Structural Light

Date: 2013

Type: Competition Entry-Velux Light

Add or Subtract Light?

In 2013, Velux and RIBA-led one successful campaign for healthier and better well-lit spaces in architecture and building regulations, claiming that the already known as 2-3% of daylight factor is very low. The ways to increase that factors are various and are yet one of the main topics in design and architecture and is one of the main topics for this proposal.  "Without Space and Light" title of this campaign underlines a rhetorical, yet very provocative, questions: Does architecture add daylight to dark spaces or subtract it from fully-lit ones?     

Our Buildings are inherently opaque and we, therefore, understand daylight in architecture as an object: we frame it by windows, facade screens, perforated surfaces and other determined and designed devices. We assign design as a gatekeeper against the light, armed with calculation, simulations, numbers and figures that capture daylight and control it.

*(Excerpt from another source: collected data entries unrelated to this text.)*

{"compound": "Na3Cl2I", "space_group": "P-6m2", "method": "DFT (LDA)", "B_0 [GPa]": 27}
{"compound": "pyrochlore cadmium pyrotantalate", "system": "[001]–[110] shear strain: +4.5%", "experiment": "unstrained Cd2Ta2O7 (Fd-3m): band gap 3.35 eV", "method": "HSE06@PBE", "calculated energy gap [eV]": 3.58}
{"compound": "TiSiC2", "space_group": "R3m", "system": "-0.8% strain applied along the [0001] axis", "method": "DFT (PBEsol)", "remark": "without LO-TO splitting", "highest optical phonon frequency at Γ [1/cm]": 761}
{"compound": "SrHfRu4Si4", "space_group": "C2/m", "system": "biaxially strained by +0.8% in the (010) plane", "method": "DFT (r2SCAN)", "density of states within about 0.2 eV of the Fermi energy [states/eV per atom]": 0.449}
{"compound": "chalcopyrite magnesium silicon phosphide", "space_group": "I-42d", "method": "DFT (PBEsol)", "C13 [GPa]": 65.12, "C33 [GPa]": 78.14, "C44 [GPa]": 49.62, "Poisson's ratio from the Hill-averaged bulk and shear moduli": 0.315, "longitudinal wave speed c_L in a polycrystal [km s⁻¹]": 7.164, "speed of sound (shear waves, polycrystal) [km s⁻¹]": 3.723}
{"compound": "La2FeTiO6", "space_group": "P4/mmm", "system": "on the lattice of La2FeAlO6", "method": "DFT (PBE)", "mean nearest-neighbour distance [angstrom]": 2.073, "mean Ti-site bond distance (CN = 6) [angstrom]": 1.916}
{"compound": "HfSSe", "system": "sheet", "method": "DFT (PBE)", "remark": "without LO-TO splitting", "highest optical phonon frequency at Γ [1/cm]": 302}
{"compound": "Zr4C3N", "space_group": "R-3m", "system": "biaxially strained by -0.75% in the (0001) plane", "method": "DFT (PBEsol)", "lattice constant a [angstrom]": 3.261, "length of lattice vector c [angstrom]": 32.26, "crystallographic density D_x [g/cm³]": 6.958, "mean nearest-neighbour distance [angstrom]": 2.292, "d_min(C–first shell) [angstrom]": 2.271, "longest center-to-vertex distance in the C coordination polyhedron [angstrom]": 2.350}
{"compound": "RuNiSi4", "space_group": "R-3m", "system": "under 2.5 GPa", "method": "PW91", "density of states within about 0.2 eV of the Fermi energy [states/eV per atom]": 0.345}
{"compound": "ordered NaMnAs0.5Sb0.5", "space_group": "P4mm", "method": "DFT (LDA)", "remark": "doubtful: the gap is so narrow that the bands may be inverted", "average electron effective mass [m_0]": 1.95}
{"compound": "AgLiTa2S6", "space_group": "Cmmm", "method": "MACE-MPA-0 (machine-learned potential)", "volume [A^3/atom]": 20.7}
{"compound": "SrHgPI", "space_group": "Pmm2", "method": "DFT (PBE)", "enthalpy of formation [eV/atom]": -0.76}
{"compound": "Co2HfPt2", "space_group": "I4/mmm", "method": "DFT (PBEsol)", "magnetic moment per atom [μ_B/atom]": 0.64}
{"compound": "NaAg4Br5", "space_group": "C2/m", "system": "(001)-plane biaxial strain: +2.4%, cell clamped out of plane", "method": "WC", "strain energy [meV atom⁻¹]": 8.512, "mean in-plane stress (negative in compression) [GPa]": 2.288}
{"compound": "RhCo", "space_group": "P-6m2", "system": "biaxially strained by +1.5% in the (11-20) plane", "method": "DFT (PBEsol)", "volume [A^3/atom]": 12.6}
{"compound": "ordered Zr0.25Ti0.75Si2", "space_group": "Pmm2", "method": "SCAN", "density of states within about 0.4 eV of the Fermi energy [states/eV per atom]": 0.247}
{"compound": "LiCr2InF8", "space_group": "I422", "system": "biaxially strained by +1.2% in the (001) plane", "method": "DFT (PBE)", "remark": "doubtful", "m_h* (harmonic average over directions) [m_0]": 4.956}
{"compound": "AlB3N3P", "space_group": "Pmm2", "system": "under 3 GPa", "method": "PBEsol+D3", "average electron effective mass [m_0]": 0.36}
{"compound": "SrMgTe2", "space_group": "P4/mmm", "method": "r2SCAN+rVV10", "average electron effective mass [m_0]": 0.22}
{"compound": "C14 MgZn2", "experiment": "formation enthalpy -32.7 kJ/mol, or -0.113 eV/atom (MgZn2 type (C14), 298 K)", "method": "revTPSS", "remark": "doubtful: it includes the strain energy of another functional's geometry", "enthalpy of formation [eV/atom]": -0.13}
{"compound": "GST", "space_group": "Cm", "system": "(001)-plane biaxial strain: +3%, cell clamped out of plane", "method": "rev-vdW-DF2", "mean in-plane stress (negative in compression) [GPa]": 2.313}
{"compound": "manganese disulfide", "space_group": "Fd-3m", "system": "-0.75% strain applied along the [111] axis", "experiment": "unstrained MnS2 (Pa-3): volume 18.76 Å³/atom (diffraction)", "method": "DFT (PBEsol)", "volume [A^3/atom]": 17.0}
{"compound": "nickeline (NiAs)", "space_group": "P63/mmc", "method": "vdW-DF2", "density of states within about 0.2 eV of the Fermi energy [states/eV per atom]": 0.670, "avg. Fermi velocity v_F [10⁵ m/s]": 5.022}
{"compound": "PdNiGeSi", "space_group": "Pm", "system": "biaxially strained by +4.5% in the (001) plane", "method": "DFT (PBEsol)", "volume [A^3/atom]": 14.4}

However, daylight is free in nature and hence it exists on many levels that we are still incapable to accommodate in built environment and, in best cases, only try to imitate them. Tree shadow, snow exposure, water surfaces and cloud clusters are levels of an in-between status that unfold the existence of light into an unusual narrative of textures and gradients.

 More than Transparent

The approach of structural light considers the properties of materials as ways with which extended investigation can readdress daylight studies. The structural parts of the buildings are considered the strongest, and presumably, the heaviest. Encapsulating daylight in these parts could readdress how we see and understand structures. The transparent mortar (TM) is one more attempt to be added to the families of proposals that are looking at translucency in materials like wood and concrete.

However, the aim in this attempt is not to merely find transparent materials but also to propose a let-go concept of extremely controlled daylight in built environment and adopt a range or accepting permeability in light and shadow. TM brings another dimension of proposing that the amount of transparency can be shifted to the in-situ application by simply adding TM to the needed surface than having it defined in a lab situation.

Transparent mortar can help in the atmospheric light of a structure that, in addition to the sculptural value it adds to space, can contribute to the daylight factor needed in our buildings. 

 Materials and Costs

"Glass is not really a solid; it can be more accurately thought of as a supercooled liquid" [1] .

The ways of which we can have transparent mortar varies from low-cost direct applications to research-based exploration. The world is full of glass shards that should be preferably recycled without spending too much energy. TM could be one application of waste glass recycling by arbitrarily opening the solid in a fashion similar to the coloured openings in the dome of  Arabic Baths but on a micro-level.

Resins is a natural material: an organic Polymer that can have a considerable impact on the transparency of solid matters. Mixing resins and concrete has  been explored. However, resin acted like fillings for small rectangular (designed) openings [2]. We propose to work with resin's natural adhesive properties as (glue from a tree). 

Sugar composites are another carbohydrate material that are naturally abundant and can be used in composites with translucent properties. PMMA-Sugar composites were used to make wall panels [3] from PMMA (Acrylic) and agricultural wasted sugar with an advantage of thermal control and the challenge in TM of PMMA-Sugar is to control the solid-liquid status of the material on site. Left to mention that with help Phosphorescence, TM can store light for later emission.

 Low Cost Experiment (Paris Plaster | Thin-tile | Acrylic)

In the experimental project, we worked with Paris plaster and acrylic where one or more pieces of transparent acrylic was placed within the mortar. The strength of the mortar was affected by the acrylic but roughening the connection surfaces of the acrylic could enhance this feature. The fractured grouts were between 20% to 80% transparent, and the plasters coat on acrylic finds its own way to coat or reveal it, it was unpredicted and spontaneous exactly as we aimed for in the proposal.

The thin coating of plaster over the acrylic appears to be solid, but it was slightly translucent and could diffuse light into the interior space. The change of light direction kept alter the appearance of the materials; acute angles did not modify the intensity of the light diffusion as the light was mirrored in the inner surfaces of the acrylic but the direct light was only possible within a small range of angles in the individual grout. Hence, we surely propose TM for enhancing daylight factors, light storage and natural-built patterns of light.